In a Wednesday Webcast, Oracle executives outlined the company’s proposed integration of the hardware and software of Sun Microsystems with the Oracle products, once the $7.4-billion acquisition of Sun comes through.
A series of executives who took turns to talk about Oracle’s Sun-related plans said that Oracle will provide customers with tightly integrated hardware-software systems; and broaden its range of virtualization offerings – from desktops to servers.
Oracle’s president Charles Phillips said: “We want to recreate that IBM of the 1960s, but on an open standards platform. The bottom line is, we want to change and improve the way people buy IT systems, the way they run them and the way they manage them.
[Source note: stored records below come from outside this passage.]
Relaxed structures: Fm-3m NbN(100) on P63/mmc Cr2AlC(0001)

11 cells of NbN(100) on 16 of Cr2AlC(0001), with [012] along [7-5-20]; the film is strained by +3.4% and +0.1% in the plane and −0.4% along its normal. The learned potential PET-MAD placed the film on the substrate, for up to three pairs of terminations. DFT then relaxed up to 6 Å on each side of the interface, with the rest of the substrate held and the rest of the film rigid, and the same atoms of each slab alone.

The interface (32 Al, 32 C, 64 Cr, 66 N and 66 Nb atoms), relaxed in r2SCAN+rVV10:
260
Lattice="-2.8242 9.7834 0 -11.2969 0 0 0 0 38.4" pbc="T T F"
Al -11.302 1.637 7.271
Al -8.477 1.637 7.271
Al -5.653 1.637 7.271
Al -2.829 1.637 7.271
Al -9.89 4.082 7.271
Al -7.065 4.082 7.271
Al -4.241 4.082 7.271
Al -1.417 4.082 7.271
Al -11.302 6.528 7.271
Al -8.477 6.528 7.271
Al -5.653 6.528 7.271
Al -2.829 6.528 7.271
Al -12.714 8.974 7.271
Al -9.89 8.974 7.271
Al -7.065 8.974 7.271
Al -4.241 8.974 7.271
Cr -9.885 0.818 9.446
Cr -7.061 0.818 9.446
Cr -4.237 0.818 9.446
Cr -1.412 0.818 9.446
Cr -11.297 3.264 9.446
Cr -8.473 3.264 9.446
Cr -5.649 3.264 9.446
Cr -2.824 3.264 9.446
Cr -12.709 5.71 9.446
Cr -9.885 5.71 9.446
Cr -7.061 5.71 9.446
Cr -4.237 5.71 9.446
Cr -11.297 8.156 9.446
Cr -8.473 8.156 9.446
Cr -5.649 8.156 9.446
Cr -2.824 8.156 9.446
C -8.473 0.004 10.504
C -5.649 0.004 10.504
C -2.824 0.004 10.504
C 0 0.004 10.504
C -9.885 2.45 10.504
C -7.061 2.45 10.504
C -4.236 2.45 10.504
C -1.412 2.45 10.504
C -11.297 4.895 10.504
C -8.473 4.895 10.504
C -5.649 4.895 10.504
C -2.824 4.895 10.504
C -12.709 7.341 10.504
C -9.885 7.341 10.504
C -7.061 7.341 10.504
C -4.236 7.341 10.504
Cr -11.296 1.633 11.585
Cr -8.472 1.633 11.585
Cr -5.647 1.633 11.585
Cr -2.823 1.633 11.585
Cr -9.884 4.079 11.585
Cr -7.06 4.079 11.585
Cr -4.235 4.079 11.585
Cr -1.411 4.079 11.585
Cr -11.296 6.525 11.585
Cr -8.472 6.525 11.585
Cr -5.647 6.525 11.585
Cr -2.823 6.525 11.585
Cr -12.708 8.971 11.585
Cr -9.884 8.971 11.585
Cr -7.06 8.971 11.585
Cr -4.235 8.971 11.585
Al -1.392 0.838 13.622
Al -11.245 3.273 13.641
Al -2.83 3.285 13.626
Al -12.651 5.719 13.633
Al -4.272 5.738 13.639
Al -5.707 8.162 13.645
Al -2.777 8.169 13.625
Al -9.837 0.812 13.661
Al -7.083 0.796 13.707
Al -4.295 0.8 13.656
Al -8.483 3.246 13.711
Al -5.7 3.239 13.656
Al -9.863 5.692 13.711
Al -7.087 5.7 13.678
Al -11.258 8.136 13.689
Al -8.492 8.139 13.702
Cr -2.874 1.609 15.616
Cr -4.313 4.062 15.644
Cr -2.773 6.529 15.626
Cr -4.247 8.956 15.599
Cr -11.193 1.669 15.701
Cr -1.321 4.111 15.667
Cr -5.729 6.557 15.749
Cr -5.688 1.635 15.812
Cr -7.075 4.098 15.832
Cr -11.249 6.489 15.833
Cr -12.622 8.961 15.762
Cr -7.118 8.981 15.81
Cr -8.469 1.65 15.887
Cr -9.853 4.049 15.873
Cr -8.46 6.551 15.885
Cr -9.881 8.979 15.897
C -1.385 2.454 16.632
C -2.824 4.876 16.607
C -11.265 -0.001 16.671
C -4.254 2.442 16.744
C -4.218 7.318 16.654
C -5.649 9.768 16.705
C -5.669 4.939 16.813
C -12.7 7.302 16.807
C -7.018 2.518 16.923
C -11.343 4.852 16.908
C -8.421 4.919 16.947
C -7.06 7.427 16.948
C -5.62 0.074 16.959
C -9.93 2.412 16.964
C -9.888 7.331 16.951
C -11.326 9.734 16.967
Cr -1.409 0.815 17.584
Cr -2.816 3.257 17.582
Cr -4.205 5.691 17.685
Cr -2.858 8.157 17.693
Cr -12.87 5.662 17.906
Cr -5.488 8.183 17.893
Cr -9.983 0.716 18.001
Cr -7.087 0.918 17.965
Cr -4.092 0.863 17.979
Cr -11.458 3.201 17.974
Cr -8.468 3.266 18.022
Cr -5.529 3.349 18.001
Cr -9.882 5.625 17.96
Cr -11.311 8.021 18.047
Cr -6.993 5.844 18.06
Cr -8.477 8.285 18.056
N -7.783 2.045 19.641
N -9.367 4.559 19.686
Nb -1.1 0.411 19.892
Nb -3 3.668 19.885
N -10.259 0.333 20.04
N -3.482 0.997 20.03
N -11.987 3.008 20.028
N -2.374 5.642 19.987
Nb -4.818 6.122 19.989
Nb -13.43 7.725 19.977
N -4.491 8.192 20.006
Nb -5.644 1.504 20.111
N -5.118 3.694 20.055
Nb -11.464 5.137 20.117
N -6.957 6.267 20.112
Nb -9.139 6.787 20.129
N -11.295 7.534 20.101
Nb -6.678 8.684 20.081
N -8.777 8.955 20.077
Nb -9.889 2.501 20.187
Nb -7.212 4.083 20.153
Nb -10.925 9.711 20.173
Nb -7.771 2.018 22.116
Nb -9.481 4.654 22.101
N -1.238 0.756 22.183
N -2.965 3.185 22.164
N -4.73 6.025 22.218
N -2.219 7.691 22.199
N -6.449 8.474 22.228
Nb -10.339 0.149 22.306
Nb -3.457 0.966 22.26
N -5.584 1.61 22.274
N -9.96 2.402 22.314
Nb -12.099 3.031 22.275
N -7.292 4.119 22.291
N -11.662 5.255 22.253
Nb -2.585 5.431 22.297
N -9.138 6.917 22.277
Nb -4.263 8.33 22.345
Nb -8.568 9.16 22.289
N -10.868 9.588 22.289
Nb -5.022 3.823 22.357
Nb -6.99 6.287 22.365
Nb -11.396 7.486 22.36
N -7.839 2.083 24.343
N -9.514 4.702 24.297
N -10.369 0.385 24.424
Nb -1.355 0.54 24.389
N -3.492 1.278 24.414
N -0.985 2.732 24.427
Nb -3.068 3.491 24.378
Nb -7.365 4.414 24.44
Nb -11.652 4.885 24.408
N -2.422 5.711 24.421
Nb -4.604 5.769 24.429
Nb -8.903 6.719 24.439
Nb -13.283 7.929 24.408
Nb -6.395 8.799 24.393
N -8.7 8.975 24.408
Nb -10.999 9.506 24.448
Nb -5.774 1.384 24.495
Nb -10.073 2.639 24.486
N -5.286 3.598 24.452
N -6.697 6.573 24.47
N -11.173 7.195 24.459
N -4.234 8.051 24.457
Nb -10.252 0.208 26.576
N -1.137 0.653 26.576
Nb -3.319 1.098 26.576
N -5.502 1.542 26.576
Nb -7.684 1.987 26.576
N -9.867 2.432 26.576
Nb -12.049 2.877 26.576
N -2.934 3.321 26.576
Nb -5.117 3.766 26.576
N -7.299 4.211 26.576
Nb -9.481 4.655 26.576
N -11.664 5.1 26.576
Nb -2.549 5.545 26.576
N -4.731 5.989 26.576
Nb -6.914 6.434 26.576
N -9.096 6.879 26.576
Nb -11.279 7.324 26.576
N -13.461 7.768 26.576
Nb -4.346 8.213 26.576
N -6.529 8.658 26.576
Nb -8.711 9.102 26.576
N -10.893 9.547 26.576
N -10.249 0.218 28.73
N -3.317 1.107 28.73
N -7.682 1.997 28.73
N -12.046 2.886 28.73
N -5.114 3.775 28.73
N -9.479 4.665 28.73
N -2.546 5.554 28.73
N -6.911 6.444 28.73
N -11.276 7.333 28.73
N -4.344 8.222 28.73
N -8.709 9.112 28.73
Nb -1.133 0.661 28.894
Nb -5.498 1.551 28.894
Nb -9.863 2.44 28.894
Nb -2.93 3.33 28.894
Nb -7.295 4.219 28.894
Nb -11.66 5.108 28.894
Nb -4.728 5.998 28.894
Nb -9.092 6.887 28.894
Nb -13.457 7.777 28.894
Nb -6.525 8.666 28.894
Nb -10.89 9.555 28.894
Nb -10.243 0.214 30.813
Nb -3.311 1.103 30.813
Nb -7.676 1.993 30.813
Nb -12.04 2.882 30.813
Nb -5.108 3.772 30.813
Nb -9.473 4.661 30.813
Nb -2.541 5.55 30.813
Nb -6.905 6.44 30.813
Nb -11.27 7.329 30.813
Nb -4.338 8.219 30.813
Nb -8.703 9.108 30.813
N -1.127 0.66 31.079
N -5.491 1.549 31.079
N -9.856 2.439 31.079
N -2.924 3.328 31.079
N -7.289 4.217 31.079
N -11.653 5.107 31.079
N -4.721 5.996 31.079
N -9.086 6.886 31.079
N -13.451 7.775 31.079
N -6.518 8.664 31.079
N -10.883 9.554 31.079

The strained slab of Fm-3m NbN(100) alone (66 N and 66 Nb atoms), relaxed in r2SCAN+rVV10:
132
Lattice="-2.8242 9.7834 0 -11.2969 0 0 0 0 25.6" pbc="T T F"
N -12.065 2.971 7.078
N -11.368 7.249 7.079
N -8.78 9.187 7.095
N -10.283 0.148 7.246
N -3.304 1.066 7.197
N -5.106 3.648 7.191
N -2.639 5.489 7.193
N -6.965 6.556 7.269
N -7.729 2.007 7.392
N -9.518 4.718 7.37
Nb -1.074 0.795 7.505
Nb -5.576 1.549 7.503
Nb -10.027 2.38 7.507
Nb -2.881 3.24 7.469
Nb -7.212 4.316 7.53
Nb -11.713 5.118 7.494
Nb -4.864 5.797 7.518
Nb -9.22 7.019 7.48
Nb -13.503 7.652 7.515
N -4.372 8.234 7.466
Nb -6.665 8.725 7.505
Nb -10.952 9.397 7.475
Nb -0.891 2.835 9.406
Nb -11.426 7.324 9.427
Nb -8.602 9.221 9.39
Nb -10.129 0.411 9.495
Nb -3.44 1.109 9.497
N -9.982 2.666 9.545
N -3.006 3.421 9.536
Nb -5.143 3.84 9.458
Nb -9.377 4.848 9.54
N -11.666 5.068 9.543
Nb -2.562 5.728 9.465
Nb -7.126 6.36 9.52
N -9.209 7.071 9.539
N -10.835 9.475 9.532
N -1.154 0.641 9.558
N -5.636 1.675 9.562
Nb -7.916 1.9 9.577
N -7.336 4.094 9.608
N -4.816 6.059 9.584
N -13.45 7.972 9.588
Nb -4.289 8.181 9.595
N -6.486 8.591 9.562
N -0.796 2.756 11.622
N -8.774 8.959 11.614
N -10.166 0.255 11.698
N -3.277 1.193 11.702
Nb -9.98 2.467 11.745
N -5.048 3.603 11.671
N -9.452 4.571 11.722
N -2.627 5.662 11.703
N -7.034 6.561 11.708
Nb -9.274 6.761 11.741
N -11.407 7.365 11.686
Nb -1.08 0.448 11.773
Nb -5.519 1.381 11.766
N -7.722 2.059 11.75
Nb -2.816 3.433 11.809
Nb -7.113 4.311 11.786
Nb -11.73 5.012 11.773
Nb -4.932 5.827 11.794
Nb -2.381 7.952 11.775
N -4.586 8.101 11.756
Nb -6.69 8.833 11.767
Nb -10.769 9.591 11.77
Nb -10.335 0.288 13.9
N -1.221 0.733 13.9
Nb -3.403 1.177 13.9
N -5.586 1.622 13.9
Nb -7.768 2.067 13.9
N -9.95 2.512 13.9
Nb -12.133 2.956 13.9
N -3.018 3.401 13.9
Nb -5.2 3.846 13.9
N -7.383 4.29 13.9
Nb -9.565 4.735 13.9
N -11.748 5.18 13.9
Nb -2.633 5.625 13.9
N -4.815 6.069 13.9
Nb -6.998 6.514 13.9
N -9.18 6.959 13.9
Nb -11.363 7.403 13.9
N -13.545 7.848 13.9
Nb -4.43 8.293 13.9
N -6.613 8.737 13.9
Nb -8.795 9.182 13.9
N -10.977 9.627 13.9
N -10.333 0.298 16.054
N -3.401 1.187 16.054
N -7.765 2.076 16.054
N -12.13 2.966 16.054
N -5.198 3.855 16.054
N -9.563 4.745 16.054
N -2.63 5.634 16.054
N -6.995 6.523 16.054
N -11.36 7.413 16.054
N -4.428 8.302 16.054
N -8.792 9.192 16.054
Nb -1.217 0.741 16.218
Nb -5.582 1.631 16.218
Nb -9.947 2.52 16.218
Nb -3.014 3.409 16.218
Nb -7.379 4.299 16.218
Nb -11.744 5.188 16.218
Nb -4.812 6.078 16.218
Nb -9.176 6.967 16.218
Nb -13.541 7.856 16.218
Nb -6.609 8.746 16.218
Nb -10.973 9.635 16.218
Nb -10.327 0.294 18.137
Nb -3.395 1.183 18.137
Nb -7.76 2.072 18.137
Nb -12.124 2.962 18.137
Nb -5.192 3.851 18.137
Nb -9.557 4.741 18.137
Nb -2.625 5.63 18.137
Nb -6.989 6.519 18.137
Nb -11.354 7.409 18.137
Nb -4.422 8.298 18.137
Nb -8.787 9.188 18.137
N -1.211 0.74 18.403
N -5.575 1.629 18.403
N -9.94 2.518 18.403
N -3.008 3.408 18.403
N -7.373 4.297 18.403
N -11.737 5.187 18.403
N -4.805 6.076 18.403
N -9.17 6.965 18.403
N -13.534 7.855 18.403
N -6.602 8.744 18.403
N -10.967 9.634 18.403

The interface (32 Al, 32 C, 64 Cr, 66 N and 66 Nb atoms), relaxed in r2SCAN+rVV10:
260
Lattice="-2.8242 9.7834 0 -11.2969 0 0 0 0 38.4" pbc="T T F"
Cr -11.295 1.631 7.121
Cr -8.47 1.631 7.121
Cr -5.646 1.631 7.121
Cr -2.822 1.631 7.121
Cr -9.883 4.077 7.121
Cr -7.058 4.077 7.121
Cr -4.234 4.077 7.121
Cr -1.41 4.077 7.121
Cr -11.295 6.523 7.121
Cr -8.47 6.523 7.121
Cr -5.646 6.523 7.121
Cr -2.822 6.523 7.121
Cr -12.707 8.968 7.121
Cr -9.883 8.968 7.121
Cr -7.058 8.968 7.121
Cr -4.234 8.968 7.121
C -11.295 0.001 8.132
C -8.471 0.001 8.132
C -5.647 0.001 8.132
C -2.823 0.001 8.132
C -9.883 2.447 8.132
C -7.059 2.447 8.132
C -4.235 2.447 8.132
C -1.411 2.447 8.132
C -11.295 4.893 8.132
C -8.471 4.893 8.132
C -5.647 4.893 8.132
C -2.823 4.893 8.132
C -12.707 7.339 8.132
C -9.883 7.339 8.132
C -7.059 7.339 8.132
C -4.235 7.339 8.132
Cr -9.881 0.817 9.226
Cr -7.057 0.817 9.226
Cr -4.232 0.817 9.226
Cr -1.408 0.817 9.226
Cr -11.293 3.262 9.226
Cr -8.469 3.262 9.226
Cr -5.645 3.262 9.226
Cr -2.82 3.262 9.226
Cr -12.705 5.708 9.226
Cr -9.881 5.708 9.226
Cr -7.057 5.708 9.226
Cr -4.232 5.708 9.226
Cr -11.293 8.154 9.226
Cr -8.469 8.154 9.226
Cr -5.645 8.154 9.226
Cr -2.82 8.154 9.226
Al -11.297 1.631 11.326
Al -8.473 1.631 11.326
Al -5.649 1.631 11.326
Al -2.824 1.631 11.326
Al -9.885 4.076 11.326
Al -7.061 4.076 11.326
Al -4.236 4.076 11.326
Al -1.412 4.076 11.326
Al -11.297 6.522 11.326
Al -8.473 6.522 11.326
Al -5.649 6.522 11.326
Al -2.824 6.522 11.326
Al -12.709 8.968 11.326
Al -9.885 8.968 11.326
Al -7.061 8.968 11.326
Al -4.236 8.968 11.326
Cr -9.882 0.803 13.43
Cr -7.083 0.8 13.398
Cr -4.242 0.809 13.382
Cr -1.398 0.809 13.407
Cr -11.296 3.259 13.408
Cr -8.486 3.256 13.39
Cr -5.657 3.259 13.376
Cr -2.817 3.259 13.393
Cr -12.692 5.717 13.421
Cr -9.891 5.724 13.417
Cr -7.071 5.707 13.383
Cr -4.22 5.707 13.388
Cr -8.489 8.142 13.405
Cr -11.297 8.152 13.447
Cr -5.643 8.151 13.385
Cr -2.796 8.153 13.425
C -2.826 0 14.447
C -7.078 2.439 14.441
C -4.246 2.447 14.436
C -5.649 4.89 14.43
C -7.066 7.333 14.448
C -8.486 9.774 14.448
C -9.891 2.448 14.479
C -1.406 2.436 14.473
C -11.295 4.901 14.487
C -8.477 4.896 14.456
C -2.816 4.884 14.461
C -12.687 7.345 14.529
C -9.884 7.336 14.518
C -4.221 7.334 14.453
C -14.106 9.777 14.505
C -11.304 9.781 14.519
Cr -8.474 1.649 15.547
Cr -5.665 1.626 15.482
Cr -2.847 1.632 15.508
Cr -9.878 4.091 15.516
Cr -7.063 4.073 15.491
Cr -4.253 4.074 15.506
Cr -1.41 4.064 15.534
Cr -5.649 6.52 15.483
Cr -2.81 6.505 15.539
Cr -7.068 8.963 15.497
Cr -4.244 8.96 15.521
Cr -11.291 1.628 15.557
Cr -11.28 6.519 15.606
Cr -8.452 6.514 15.56
Cr -12.7 8.975 15.621
Cr -9.87 8.977 15.569
Al -4.269 0.85 17.538
Al -1.525 0.794 17.526
Al -5.657 3.248 17.522
Al -8.514 3.271 17.544
Al -6.947 5.692 17.544
Al -4.179 5.68 17.537
Al -5.626 8.155 17.524
Al -7.086 0.848 17.564
Al -2.878 3.236 17.574
Al -11.328 3.254 17.556
Al -12.739 5.615 17.587
Al -8.458 8.149 17.572
Al -2.927 8.095 17.558
Al -9.813 5.649 17.782
Al -10.001 0.871 17.883
Al -11.26 8.16 17.873
N -10.179 0.963 19.875
N -9.485 5.448 19.87
Nb -4.889 6.804 19.933
N -11.374 8.092 19.874
Nb -6.591 9.298 19.927
Nb -5.48 2.022 19.956
Nb -9.992 3.322 20.003
Nb -7.171 4.647 20.146
Nb -1.177 1.359 20.219
Nb -3.032 4.321 20.227
Nb -11.714 5.784 20.236
Nb -9.171 7.524 20.243
Nb -13.59 8.566 20.247
Nb -7.936 0.537 20.266
N -7.665 2.627 20.329
N -12.206 3.612 20.329
N -5.12 4.443 20.323
N -3.37 1.62 20.415
N -2.688 6.363 20.399
N -6.981 7.148 20.431
N -4.463 8.925 20.358
N -8.688 9.697 20.419
Nb -10.415 0.823 22.089
Nb -9.62 5.317 22.149
Nb -11.273 8.011 22.131
N -5.545 2.32 22.315
N -9.852 3.043 22.302
N -7.372 4.842 22.33
N -4.842 6.806 22.341
N -8.2 0.381 22.418
N -1.222 1.475 22.414
Nb -11.916 3.694 22.394
N -2.918 3.903 22.386
N -11.811 5.9 22.416
N -9.16 7.566 22.444
N -13.467 8.368 22.425
N -6.564 9.282 22.401
Nb -5.929 0.114 22.525
Nb -3.448 1.689 22.468
Nb -7.736 2.562 22.46
Nb -5.084 4.586 22.464
Nb -2.768 6.145 22.49
Nb -7.003 7.042 22.496
Nb -4.287 9.046 22.451
N -10.317 0.978 24.455
N -9.569 5.202 24.456
N -11.314 8.022 24.547
Nb -8.021 0.569 24.573
Nb -1.364 1.252 24.581
N -3.432 2.02 24.638
Nb -5.616 2.089 24.576
N -7.663 2.845 24.617
Nb -9.852 3.023 24.595
N -12.055 3.44 24.575
Nb -2.846 4.192 24.563
N -5.134 4.327 24.625
Nb -7.286 5.086 24.55
Nb -11.889 5.712 24.59
N -2.708 6.443 24.637
Nb -4.952 6.575 24.58
N -6.989 7.358 24.639
Nb -13.46 8.694 24.608
N -4.395 8.763 24.61
Nb -6.45 9.544 24.583
Nb -9.152 7.301 24.655
N -8.71 9.62 24.654
Nb -5.949 0.033 26.749
N -8.131 0.478 26.749
Nb -10.314 0.922 26.749
N -1.199 1.367 26.749
Nb -3.381 1.812 26.749
N -5.564 2.256 26.749
Nb -7.746 2.701 26.749
N -9.929 3.146 26.749
Nb -12.111 3.591 26.749
N -2.996 4.035 26.749
Nb -5.179 4.48 26.749
N -7.361 4.925 26.749
Nb -9.543 5.369 26.749
N -11.726 5.814 26.749
Nb -2.611 6.259 26.749
N -4.794 6.704 26.749
Nb -6.976 7.148 26.749
N -9.158 7.593 26.749
Nb -11.341 8.038 26.749
N -13.523 8.482 26.749
Nb -4.409 8.927 26.749
N -6.591 9.372 26.749
N -5.946 0.043 28.904
N -10.311 0.932 28.904
N -3.379 1.821 28.904
N -7.744 2.711 28.904
N -12.108 3.6 28.904
N -5.176 4.489 28.904
N -9.541 5.379 28.904
N -2.609 6.268 28.904
N -6.973 7.158 28.904
N -11.338 8.047 28.904
N -4.406 8.937 28.904
Nb -8.128 0.486 29.067
Nb -1.195 1.375 29.067
Nb -5.56 2.265 29.067
Nb -9.925 3.154 29.067
Nb -2.993 4.044 29.067
Nb -7.357 4.933 29.067
Nb -11.722 5.822 29.067
Nb -4.79 6.712 29.067
Nb -9.155 7.601 29.067
Nb -13.519 8.491 29.067
Nb -6.587 9.38 29.067
Nb -5.94 0.039 30.986
Nb -10.305 0.928 30.986
Nb -3.373 1.817 30.986
Nb -7.738 2.707 30.986
Nb -12.102 3.596 30.986
Nb -5.17 4.486 30.986
Nb -9.535 5.375 30.986
Nb -2.603 6.264 30.986
Nb -6.968 7.154 30.986
Nb -11.332 8.043 30.986
Nb -4.4 8.933 30.986
N -8.121 0.484 31.253
N -1.189 1.374 31.253
N -5.554 2.263 31.253
N -9.918 3.153 31.253
N -2.986 4.042 31.253
N -7.351 4.932 31.253
N -11.716 5.821 31.253
N -4.783 6.71 31.253
N -9.148 7.6 31.253
N -13.513 8.489 31.253
N -6.581 9.379 31.253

Complete systems, not just a series of components.”
Elaborating that Oracle has worked out a wide-ranging and integrated solution set for virtualization, Oracle’s chief architect Edward Screven said that Sun’s technology development and customer support would be merged with Oracle’s operations in such a way that whenever there is any problem, the company will be able to fix it.
With the Oracle executives presenting a horde of slides to show a complete “technology stack” with servers, virtualization, storage, operating system, database, middleware and application software products, Phillips said that ever since the Oracle-Sun deal was announced in April last year, the company has had “a lot of time to plan,” and “a lot of detail” about Sun software.